### YOUR ASSIGNMENT
Look below for the line containing "[PBE] SnHfSr2O6 (I4/m)"; from there, print each line exactly up to and including the line containing "[PET-MAD-S 1.6 (machine-learned potential)] HfZrC2", and stop.

### SOURCE MATERIAL

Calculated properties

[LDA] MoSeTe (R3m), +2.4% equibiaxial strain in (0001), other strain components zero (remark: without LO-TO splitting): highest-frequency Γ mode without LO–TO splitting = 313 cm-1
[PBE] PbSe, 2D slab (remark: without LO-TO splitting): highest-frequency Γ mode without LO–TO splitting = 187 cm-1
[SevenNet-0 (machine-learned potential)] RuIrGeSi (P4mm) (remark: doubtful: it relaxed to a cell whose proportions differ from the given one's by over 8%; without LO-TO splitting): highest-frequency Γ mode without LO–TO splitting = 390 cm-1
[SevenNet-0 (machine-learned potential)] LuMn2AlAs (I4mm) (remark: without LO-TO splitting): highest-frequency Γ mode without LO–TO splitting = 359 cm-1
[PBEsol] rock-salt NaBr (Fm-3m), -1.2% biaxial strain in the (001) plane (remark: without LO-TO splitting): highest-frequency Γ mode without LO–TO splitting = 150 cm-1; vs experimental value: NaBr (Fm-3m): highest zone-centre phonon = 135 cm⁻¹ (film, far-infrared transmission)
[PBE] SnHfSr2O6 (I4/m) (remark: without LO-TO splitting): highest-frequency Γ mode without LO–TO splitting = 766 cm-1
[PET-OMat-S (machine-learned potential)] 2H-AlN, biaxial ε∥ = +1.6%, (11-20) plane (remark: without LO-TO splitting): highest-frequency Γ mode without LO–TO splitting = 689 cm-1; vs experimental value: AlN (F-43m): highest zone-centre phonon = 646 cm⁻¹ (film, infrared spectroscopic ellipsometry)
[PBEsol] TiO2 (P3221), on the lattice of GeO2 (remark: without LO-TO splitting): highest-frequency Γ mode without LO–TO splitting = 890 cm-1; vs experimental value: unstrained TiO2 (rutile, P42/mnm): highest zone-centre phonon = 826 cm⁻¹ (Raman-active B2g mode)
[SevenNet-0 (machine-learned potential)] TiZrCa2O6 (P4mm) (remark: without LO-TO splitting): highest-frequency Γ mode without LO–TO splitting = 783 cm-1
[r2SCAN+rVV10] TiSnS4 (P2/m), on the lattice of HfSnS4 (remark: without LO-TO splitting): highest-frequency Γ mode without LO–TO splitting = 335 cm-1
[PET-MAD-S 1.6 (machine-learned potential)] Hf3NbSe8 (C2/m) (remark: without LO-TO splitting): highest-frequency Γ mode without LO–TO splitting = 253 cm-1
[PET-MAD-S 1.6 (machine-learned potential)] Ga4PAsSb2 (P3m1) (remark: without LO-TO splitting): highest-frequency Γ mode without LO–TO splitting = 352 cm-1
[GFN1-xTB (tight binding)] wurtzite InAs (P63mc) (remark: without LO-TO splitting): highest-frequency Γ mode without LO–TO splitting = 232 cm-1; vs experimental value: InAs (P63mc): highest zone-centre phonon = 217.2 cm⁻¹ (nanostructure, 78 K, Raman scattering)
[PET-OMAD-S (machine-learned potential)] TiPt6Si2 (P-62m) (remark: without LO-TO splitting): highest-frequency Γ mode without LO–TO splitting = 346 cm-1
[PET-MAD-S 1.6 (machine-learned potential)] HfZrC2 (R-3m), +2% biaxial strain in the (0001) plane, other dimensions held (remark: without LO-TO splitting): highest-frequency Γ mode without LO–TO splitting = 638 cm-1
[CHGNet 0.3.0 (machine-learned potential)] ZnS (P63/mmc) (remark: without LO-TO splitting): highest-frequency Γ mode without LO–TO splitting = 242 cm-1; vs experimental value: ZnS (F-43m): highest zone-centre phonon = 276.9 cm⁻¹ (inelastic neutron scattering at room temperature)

...

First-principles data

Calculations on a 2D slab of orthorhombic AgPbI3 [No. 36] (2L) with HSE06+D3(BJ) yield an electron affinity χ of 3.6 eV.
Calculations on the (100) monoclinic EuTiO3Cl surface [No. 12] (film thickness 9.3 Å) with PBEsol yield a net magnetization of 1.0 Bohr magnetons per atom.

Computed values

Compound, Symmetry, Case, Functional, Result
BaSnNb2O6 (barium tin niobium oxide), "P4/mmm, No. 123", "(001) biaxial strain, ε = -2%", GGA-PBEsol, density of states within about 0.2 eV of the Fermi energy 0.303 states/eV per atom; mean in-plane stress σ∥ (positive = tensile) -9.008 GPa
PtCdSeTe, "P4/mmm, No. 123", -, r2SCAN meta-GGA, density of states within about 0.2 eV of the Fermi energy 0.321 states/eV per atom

--

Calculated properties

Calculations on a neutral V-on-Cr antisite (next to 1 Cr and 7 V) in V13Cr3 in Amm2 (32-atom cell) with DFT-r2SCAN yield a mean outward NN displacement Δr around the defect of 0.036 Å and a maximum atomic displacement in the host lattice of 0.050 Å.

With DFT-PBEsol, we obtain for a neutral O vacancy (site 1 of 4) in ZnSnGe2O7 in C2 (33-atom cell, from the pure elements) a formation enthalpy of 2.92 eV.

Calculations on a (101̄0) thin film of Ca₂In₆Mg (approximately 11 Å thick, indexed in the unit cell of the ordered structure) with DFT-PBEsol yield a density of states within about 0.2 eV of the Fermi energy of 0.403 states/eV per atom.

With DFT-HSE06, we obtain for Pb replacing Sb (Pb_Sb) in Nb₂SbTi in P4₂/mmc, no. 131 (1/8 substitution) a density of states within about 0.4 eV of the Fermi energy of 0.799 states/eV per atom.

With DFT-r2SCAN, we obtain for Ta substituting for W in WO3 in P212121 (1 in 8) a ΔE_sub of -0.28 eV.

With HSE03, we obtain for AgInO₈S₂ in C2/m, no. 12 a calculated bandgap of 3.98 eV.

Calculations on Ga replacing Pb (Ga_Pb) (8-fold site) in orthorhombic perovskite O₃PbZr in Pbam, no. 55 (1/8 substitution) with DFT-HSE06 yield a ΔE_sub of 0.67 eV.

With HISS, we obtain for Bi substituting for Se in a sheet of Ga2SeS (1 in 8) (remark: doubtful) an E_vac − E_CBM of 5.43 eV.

### TASK RESULT
[PBE] SnHfSr2O6 (I4/m) (remark: without LO-TO splitting): highest-frequency Γ mode without LO–TO splitting = 766 cm-1
[PET-OMat-S (machine-learned potential)] 2H-AlN, biaxial ε∥ = +1.6%, (11-20) plane (remark: without LO-TO splitting): highest-frequency Γ mode without LO–TO splitting = 689 cm-1; vs experimental value: AlN (F-43m): highest zone-centre phonon = 646 cm⁻¹ (film, infrared spectroscopic ellipsometry)
[PBEsol] TiO2 (P3221), on the lattice of GeO2 (remark: without LO-TO splitting): highest-frequency Γ mode without LO–TO splitting = 890 cm-1; vs experimental value: unstrained TiO2 (rutile, P42/mnm): highest zone-centre phonon = 826 cm⁻¹ (Raman-active B2g mode)
[SevenNet-0 (machine-learned potential)] TiZrCa2O6 (P4mm) (remark: without LO-TO splitting): highest-frequency Γ mode without LO–TO splitting = 783 cm-1
[r2SCAN+rVV10] TiSnS4 (P2/m), on the lattice of HfSnS4 (remark: without LO-TO splitting): highest-frequency Γ mode without LO–TO splitting = 335 cm-1
[PET-MAD-S 1.6 (machine-learned potential)] Hf3NbSe8 (C2/m) (remark: without LO-TO splitting): highest-frequency Γ mode without LO–TO splitting = 253 cm-1
[PET-MAD-S 1.6 (machine-learned potential)] Ga4PAsSb2 (P3m1) (remark: without LO-TO splitting): highest-frequency Γ mode without LO–TO splitting = 352 cm-1
[GFN1-xTB (tight binding)] wurtzite InAs (P63mc) (remark: without LO-TO splitting): highest-frequency Γ mode without LO–TO splitting = 232 cm-1; vs experimental value: InAs (P63mc): highest zone-centre phonon = 217.2 cm⁻¹ (nanostructure, 78 K, Raman scattering)
[PET-OMAD-S (machine-learned potential)] TiPt6Si2 (P-62m) (remark: without LO-TO splitting): highest-frequency Γ mode without LO–TO splitting = 346 cm-1
[PET-MAD-S 1.6 (machine-learned potential)] HfZrC2 (R-3m), +2% biaxial strain in the (0001) plane, other dimensions held (remark: without LO-TO splitting): highest-frequency Γ mode without LO–TO splitting = 638 cm-1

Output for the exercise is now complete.